THE PROBLEM:
Use the article on the closing of Westland to answer these:
(a) From which group did Amazon acquire Westland, and in what year?
(b) What does Durba Chattaraj teach at Ashoka University?
(c) Which book by Revati Laul is listed?
━━━━━ TEXT PROVIDED
Two recent events reminded me of this line and prompted me to find my dog-eared copy of The Master & Margarita.
 
The first was the recent decision of global retail giant Amazon to shut down Indian publishing company Westland, which has sent shockwaves through India’s literary community and sparked much speculation about the reason for this sudden decision. The absence of any explanation from Amazon, which acquired Westland from the Tata group in 2016, has fed the wildfires of speculation, especially on social media.
 
Some, like Durba Chattaraj, teacher of writing and anthropology at Ashoka University, have suggested that it might have something to do with the list of titles put out in recent years by one of Westland’s imprints, Context. “Westland has also published, in the last five years, a series of acclaimed, carefully-researched, and hard-hitting books critiquing India’s current regime. No unsupported hatchet jobs these,” Chattaraj writes in her piece, “Author’s lament: Why Amazon closing down Westland feels like we’re living in a Mohsin Hamid novel” for Scroll.in. These include Christophe Jaffrelot’s Modi’s India, Revati Laul’s The Anatomy of Hate, KS Komireddi’s Malevolent Republic, Nalin Mehta’s The New BJP, and Josy Joseph’s The Silent Coup, among others.
━━━━━━━━━━
━━━━━ DATASET RECORDS
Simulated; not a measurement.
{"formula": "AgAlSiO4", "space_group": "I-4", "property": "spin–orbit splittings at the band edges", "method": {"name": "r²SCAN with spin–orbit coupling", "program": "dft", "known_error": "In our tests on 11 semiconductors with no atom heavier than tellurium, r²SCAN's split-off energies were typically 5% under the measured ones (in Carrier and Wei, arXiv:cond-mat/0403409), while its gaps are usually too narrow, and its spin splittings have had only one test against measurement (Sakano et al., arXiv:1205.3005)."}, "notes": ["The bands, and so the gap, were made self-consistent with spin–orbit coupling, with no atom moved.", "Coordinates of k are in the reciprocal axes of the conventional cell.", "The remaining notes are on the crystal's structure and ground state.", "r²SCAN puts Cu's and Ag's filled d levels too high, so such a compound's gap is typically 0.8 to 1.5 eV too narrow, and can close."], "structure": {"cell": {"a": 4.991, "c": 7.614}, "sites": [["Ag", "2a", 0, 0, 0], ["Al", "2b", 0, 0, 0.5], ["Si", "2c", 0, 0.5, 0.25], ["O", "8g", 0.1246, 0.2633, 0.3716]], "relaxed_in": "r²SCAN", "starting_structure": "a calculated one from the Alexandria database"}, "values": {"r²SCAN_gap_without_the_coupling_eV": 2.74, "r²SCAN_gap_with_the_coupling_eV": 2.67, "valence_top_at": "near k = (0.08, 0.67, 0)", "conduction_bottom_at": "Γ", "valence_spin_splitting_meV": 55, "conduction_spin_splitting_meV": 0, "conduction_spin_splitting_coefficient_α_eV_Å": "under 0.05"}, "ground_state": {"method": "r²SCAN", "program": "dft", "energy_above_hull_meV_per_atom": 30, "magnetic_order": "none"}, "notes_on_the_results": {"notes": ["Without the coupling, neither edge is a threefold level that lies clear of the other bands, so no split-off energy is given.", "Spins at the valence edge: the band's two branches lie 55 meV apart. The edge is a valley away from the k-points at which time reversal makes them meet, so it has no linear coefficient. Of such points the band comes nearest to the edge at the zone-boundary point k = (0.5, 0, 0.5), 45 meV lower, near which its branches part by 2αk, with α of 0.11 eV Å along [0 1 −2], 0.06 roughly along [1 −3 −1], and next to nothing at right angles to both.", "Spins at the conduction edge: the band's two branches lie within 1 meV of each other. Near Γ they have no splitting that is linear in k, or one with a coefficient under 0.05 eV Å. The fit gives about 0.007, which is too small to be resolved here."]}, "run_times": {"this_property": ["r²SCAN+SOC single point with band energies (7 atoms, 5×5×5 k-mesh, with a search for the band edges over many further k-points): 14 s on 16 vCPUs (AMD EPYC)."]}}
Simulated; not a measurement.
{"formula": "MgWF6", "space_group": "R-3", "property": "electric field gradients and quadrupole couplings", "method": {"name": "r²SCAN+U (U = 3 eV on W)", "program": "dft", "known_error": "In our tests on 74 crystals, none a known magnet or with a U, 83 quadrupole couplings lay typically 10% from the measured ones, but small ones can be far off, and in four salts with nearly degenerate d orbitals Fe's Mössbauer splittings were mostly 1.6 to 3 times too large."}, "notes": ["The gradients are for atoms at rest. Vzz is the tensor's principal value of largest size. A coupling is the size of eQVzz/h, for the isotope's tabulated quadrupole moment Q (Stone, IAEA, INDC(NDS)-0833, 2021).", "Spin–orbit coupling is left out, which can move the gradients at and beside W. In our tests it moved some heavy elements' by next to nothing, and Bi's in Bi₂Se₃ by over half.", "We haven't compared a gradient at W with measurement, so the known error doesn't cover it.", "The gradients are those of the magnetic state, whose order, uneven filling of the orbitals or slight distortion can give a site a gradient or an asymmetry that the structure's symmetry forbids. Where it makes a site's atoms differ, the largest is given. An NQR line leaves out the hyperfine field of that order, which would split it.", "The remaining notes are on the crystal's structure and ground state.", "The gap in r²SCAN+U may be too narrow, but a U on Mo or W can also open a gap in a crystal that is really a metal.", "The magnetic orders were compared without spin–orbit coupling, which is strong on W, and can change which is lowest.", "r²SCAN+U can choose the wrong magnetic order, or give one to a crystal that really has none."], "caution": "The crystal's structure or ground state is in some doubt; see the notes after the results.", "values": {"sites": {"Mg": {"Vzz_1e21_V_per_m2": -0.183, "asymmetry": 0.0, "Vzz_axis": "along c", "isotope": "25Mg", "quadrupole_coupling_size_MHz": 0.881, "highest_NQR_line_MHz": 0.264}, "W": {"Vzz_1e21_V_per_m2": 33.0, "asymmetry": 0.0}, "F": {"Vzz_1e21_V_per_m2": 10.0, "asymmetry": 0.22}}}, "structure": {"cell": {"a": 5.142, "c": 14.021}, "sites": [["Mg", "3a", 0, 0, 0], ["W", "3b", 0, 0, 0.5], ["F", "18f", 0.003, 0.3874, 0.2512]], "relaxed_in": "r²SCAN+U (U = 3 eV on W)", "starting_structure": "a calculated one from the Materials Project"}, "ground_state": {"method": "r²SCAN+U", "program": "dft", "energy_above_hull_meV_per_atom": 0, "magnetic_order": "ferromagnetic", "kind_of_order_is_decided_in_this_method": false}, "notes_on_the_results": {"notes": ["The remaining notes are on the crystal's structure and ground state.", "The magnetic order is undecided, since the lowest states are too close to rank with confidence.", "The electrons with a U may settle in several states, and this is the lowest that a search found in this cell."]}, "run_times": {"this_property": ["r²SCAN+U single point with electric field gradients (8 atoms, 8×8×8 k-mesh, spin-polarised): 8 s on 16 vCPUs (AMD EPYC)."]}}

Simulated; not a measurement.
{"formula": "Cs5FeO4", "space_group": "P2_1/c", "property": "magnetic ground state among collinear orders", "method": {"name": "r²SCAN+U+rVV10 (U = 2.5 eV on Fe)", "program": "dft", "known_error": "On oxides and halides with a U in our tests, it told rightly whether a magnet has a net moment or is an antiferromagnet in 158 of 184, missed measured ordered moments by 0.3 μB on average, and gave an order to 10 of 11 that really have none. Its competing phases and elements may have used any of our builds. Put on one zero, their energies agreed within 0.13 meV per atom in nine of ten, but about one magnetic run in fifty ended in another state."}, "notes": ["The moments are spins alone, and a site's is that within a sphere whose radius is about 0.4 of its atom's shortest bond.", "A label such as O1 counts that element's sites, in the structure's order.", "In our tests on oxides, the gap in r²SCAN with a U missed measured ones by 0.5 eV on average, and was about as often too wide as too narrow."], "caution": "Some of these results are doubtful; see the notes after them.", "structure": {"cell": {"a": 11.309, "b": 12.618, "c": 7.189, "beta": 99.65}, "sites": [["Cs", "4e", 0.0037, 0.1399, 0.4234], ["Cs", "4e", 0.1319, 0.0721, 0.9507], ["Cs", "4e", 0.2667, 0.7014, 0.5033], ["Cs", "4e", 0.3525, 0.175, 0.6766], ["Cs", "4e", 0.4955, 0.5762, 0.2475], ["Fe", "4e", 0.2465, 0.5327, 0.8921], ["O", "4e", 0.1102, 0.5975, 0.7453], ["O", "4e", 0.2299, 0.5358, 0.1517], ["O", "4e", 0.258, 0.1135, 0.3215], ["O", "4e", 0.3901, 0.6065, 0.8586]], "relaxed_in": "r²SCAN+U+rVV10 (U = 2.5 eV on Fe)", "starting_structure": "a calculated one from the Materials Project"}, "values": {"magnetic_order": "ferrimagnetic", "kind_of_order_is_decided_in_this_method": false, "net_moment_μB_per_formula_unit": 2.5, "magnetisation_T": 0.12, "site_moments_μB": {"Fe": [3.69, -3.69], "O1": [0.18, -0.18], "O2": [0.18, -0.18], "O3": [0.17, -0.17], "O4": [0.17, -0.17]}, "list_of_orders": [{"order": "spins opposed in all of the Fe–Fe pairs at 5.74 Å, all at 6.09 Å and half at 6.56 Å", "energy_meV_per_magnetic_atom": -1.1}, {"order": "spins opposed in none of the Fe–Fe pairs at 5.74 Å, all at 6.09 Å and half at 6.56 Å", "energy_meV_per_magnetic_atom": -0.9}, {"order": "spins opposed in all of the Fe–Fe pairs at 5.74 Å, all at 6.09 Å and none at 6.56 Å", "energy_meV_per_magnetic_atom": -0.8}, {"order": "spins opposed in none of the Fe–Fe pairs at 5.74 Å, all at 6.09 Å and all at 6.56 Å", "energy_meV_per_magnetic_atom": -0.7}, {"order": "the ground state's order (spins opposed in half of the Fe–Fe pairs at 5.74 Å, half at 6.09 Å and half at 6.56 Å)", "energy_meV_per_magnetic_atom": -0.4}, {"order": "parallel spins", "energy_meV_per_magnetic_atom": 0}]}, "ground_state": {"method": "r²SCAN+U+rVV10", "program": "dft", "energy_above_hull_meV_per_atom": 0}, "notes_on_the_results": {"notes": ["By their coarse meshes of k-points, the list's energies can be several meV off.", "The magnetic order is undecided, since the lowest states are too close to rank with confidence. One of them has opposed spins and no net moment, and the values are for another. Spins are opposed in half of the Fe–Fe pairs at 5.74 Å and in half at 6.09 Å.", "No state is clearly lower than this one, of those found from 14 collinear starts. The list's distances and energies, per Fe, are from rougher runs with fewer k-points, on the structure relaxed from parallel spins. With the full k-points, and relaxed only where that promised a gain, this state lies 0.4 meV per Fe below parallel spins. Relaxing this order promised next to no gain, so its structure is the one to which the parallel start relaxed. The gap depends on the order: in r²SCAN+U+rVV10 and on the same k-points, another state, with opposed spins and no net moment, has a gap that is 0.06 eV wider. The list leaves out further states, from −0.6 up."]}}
━━━━━━━━━━
━━━━━ DATASET RECORDS
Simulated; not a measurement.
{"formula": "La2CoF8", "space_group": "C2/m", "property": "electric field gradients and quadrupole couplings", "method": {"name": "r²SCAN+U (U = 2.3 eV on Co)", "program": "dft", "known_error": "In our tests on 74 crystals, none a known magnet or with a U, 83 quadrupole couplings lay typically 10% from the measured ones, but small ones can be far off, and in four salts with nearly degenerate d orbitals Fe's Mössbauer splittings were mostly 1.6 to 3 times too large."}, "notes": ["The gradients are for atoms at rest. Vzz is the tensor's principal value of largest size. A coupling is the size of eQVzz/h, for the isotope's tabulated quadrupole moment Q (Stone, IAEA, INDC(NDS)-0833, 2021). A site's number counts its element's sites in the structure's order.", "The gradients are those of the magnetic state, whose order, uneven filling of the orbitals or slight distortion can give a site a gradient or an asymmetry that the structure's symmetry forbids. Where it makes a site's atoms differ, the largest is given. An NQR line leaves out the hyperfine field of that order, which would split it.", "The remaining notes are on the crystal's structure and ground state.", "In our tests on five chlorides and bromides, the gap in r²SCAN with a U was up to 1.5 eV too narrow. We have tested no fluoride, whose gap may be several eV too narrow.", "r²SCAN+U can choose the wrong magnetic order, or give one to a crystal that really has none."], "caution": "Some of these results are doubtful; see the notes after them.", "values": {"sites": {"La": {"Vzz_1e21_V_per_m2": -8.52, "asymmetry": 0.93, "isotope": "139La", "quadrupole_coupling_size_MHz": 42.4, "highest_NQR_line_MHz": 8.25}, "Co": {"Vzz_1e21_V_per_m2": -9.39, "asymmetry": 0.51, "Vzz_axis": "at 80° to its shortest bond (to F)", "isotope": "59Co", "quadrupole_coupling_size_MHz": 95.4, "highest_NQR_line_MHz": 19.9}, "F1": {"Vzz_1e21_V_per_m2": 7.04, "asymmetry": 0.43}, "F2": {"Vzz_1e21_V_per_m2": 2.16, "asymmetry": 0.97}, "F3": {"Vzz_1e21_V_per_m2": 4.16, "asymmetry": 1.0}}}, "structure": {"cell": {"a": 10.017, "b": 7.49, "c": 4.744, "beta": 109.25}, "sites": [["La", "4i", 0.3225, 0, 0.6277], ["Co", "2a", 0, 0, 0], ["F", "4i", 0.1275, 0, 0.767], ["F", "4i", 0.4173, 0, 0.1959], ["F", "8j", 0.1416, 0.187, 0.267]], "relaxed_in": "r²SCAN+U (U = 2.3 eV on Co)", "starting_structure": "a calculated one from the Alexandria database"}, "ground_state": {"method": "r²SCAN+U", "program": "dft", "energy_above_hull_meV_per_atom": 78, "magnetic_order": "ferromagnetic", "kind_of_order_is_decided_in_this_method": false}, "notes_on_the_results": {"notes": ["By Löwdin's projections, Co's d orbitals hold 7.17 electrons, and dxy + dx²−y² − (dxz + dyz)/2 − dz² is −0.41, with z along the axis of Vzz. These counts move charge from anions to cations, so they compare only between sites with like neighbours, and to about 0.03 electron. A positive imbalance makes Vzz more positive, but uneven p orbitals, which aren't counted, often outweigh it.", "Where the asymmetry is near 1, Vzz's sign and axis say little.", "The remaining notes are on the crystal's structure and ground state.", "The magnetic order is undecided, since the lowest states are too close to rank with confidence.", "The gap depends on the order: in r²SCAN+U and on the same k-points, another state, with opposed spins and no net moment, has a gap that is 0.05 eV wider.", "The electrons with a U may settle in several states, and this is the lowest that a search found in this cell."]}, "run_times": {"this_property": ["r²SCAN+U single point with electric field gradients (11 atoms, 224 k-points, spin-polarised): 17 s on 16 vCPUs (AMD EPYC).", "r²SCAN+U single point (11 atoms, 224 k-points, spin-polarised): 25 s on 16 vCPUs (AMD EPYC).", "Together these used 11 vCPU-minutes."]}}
━━━━━━━━━━
━━━━━ DATASET RECORDS
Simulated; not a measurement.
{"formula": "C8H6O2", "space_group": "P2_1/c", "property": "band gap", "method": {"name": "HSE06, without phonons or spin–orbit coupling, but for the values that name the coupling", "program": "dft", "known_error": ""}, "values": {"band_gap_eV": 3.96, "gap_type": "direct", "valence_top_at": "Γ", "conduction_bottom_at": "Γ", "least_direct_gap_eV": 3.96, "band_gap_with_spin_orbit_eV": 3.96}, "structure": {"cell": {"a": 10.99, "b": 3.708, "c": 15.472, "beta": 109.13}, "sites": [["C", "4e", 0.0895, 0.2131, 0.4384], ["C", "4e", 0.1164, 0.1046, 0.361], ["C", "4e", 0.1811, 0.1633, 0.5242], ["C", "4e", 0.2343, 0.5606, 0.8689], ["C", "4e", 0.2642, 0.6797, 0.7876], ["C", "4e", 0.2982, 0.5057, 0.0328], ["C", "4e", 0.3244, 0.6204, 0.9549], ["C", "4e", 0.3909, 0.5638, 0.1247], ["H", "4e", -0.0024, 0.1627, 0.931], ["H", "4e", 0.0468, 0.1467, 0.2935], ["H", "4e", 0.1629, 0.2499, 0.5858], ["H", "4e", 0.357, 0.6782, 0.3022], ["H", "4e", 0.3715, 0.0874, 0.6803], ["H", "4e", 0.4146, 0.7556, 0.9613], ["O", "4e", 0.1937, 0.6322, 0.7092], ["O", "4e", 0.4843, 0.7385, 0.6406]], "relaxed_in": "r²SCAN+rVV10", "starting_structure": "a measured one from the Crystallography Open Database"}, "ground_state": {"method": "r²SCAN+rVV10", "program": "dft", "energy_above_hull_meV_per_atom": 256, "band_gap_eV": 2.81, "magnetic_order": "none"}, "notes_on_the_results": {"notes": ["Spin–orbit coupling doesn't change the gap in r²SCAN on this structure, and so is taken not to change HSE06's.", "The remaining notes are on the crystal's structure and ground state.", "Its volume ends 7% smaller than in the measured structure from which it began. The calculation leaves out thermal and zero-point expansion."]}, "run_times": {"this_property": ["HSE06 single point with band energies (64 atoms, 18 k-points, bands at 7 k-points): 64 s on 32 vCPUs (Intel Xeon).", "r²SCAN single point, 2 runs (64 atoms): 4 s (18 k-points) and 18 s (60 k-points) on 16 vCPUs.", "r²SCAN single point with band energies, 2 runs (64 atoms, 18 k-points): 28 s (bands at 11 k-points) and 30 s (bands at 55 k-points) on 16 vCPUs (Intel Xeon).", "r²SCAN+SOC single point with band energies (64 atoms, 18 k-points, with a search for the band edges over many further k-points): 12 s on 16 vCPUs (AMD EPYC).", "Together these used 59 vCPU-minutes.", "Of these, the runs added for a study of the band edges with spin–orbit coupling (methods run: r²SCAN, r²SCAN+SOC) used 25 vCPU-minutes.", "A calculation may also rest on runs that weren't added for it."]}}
━━━━━━━━━━
EXPECTED ANSWER:
(a) The Tata group, in 2016
(b) Writing and anthropology
(c) The Anatomy of Hate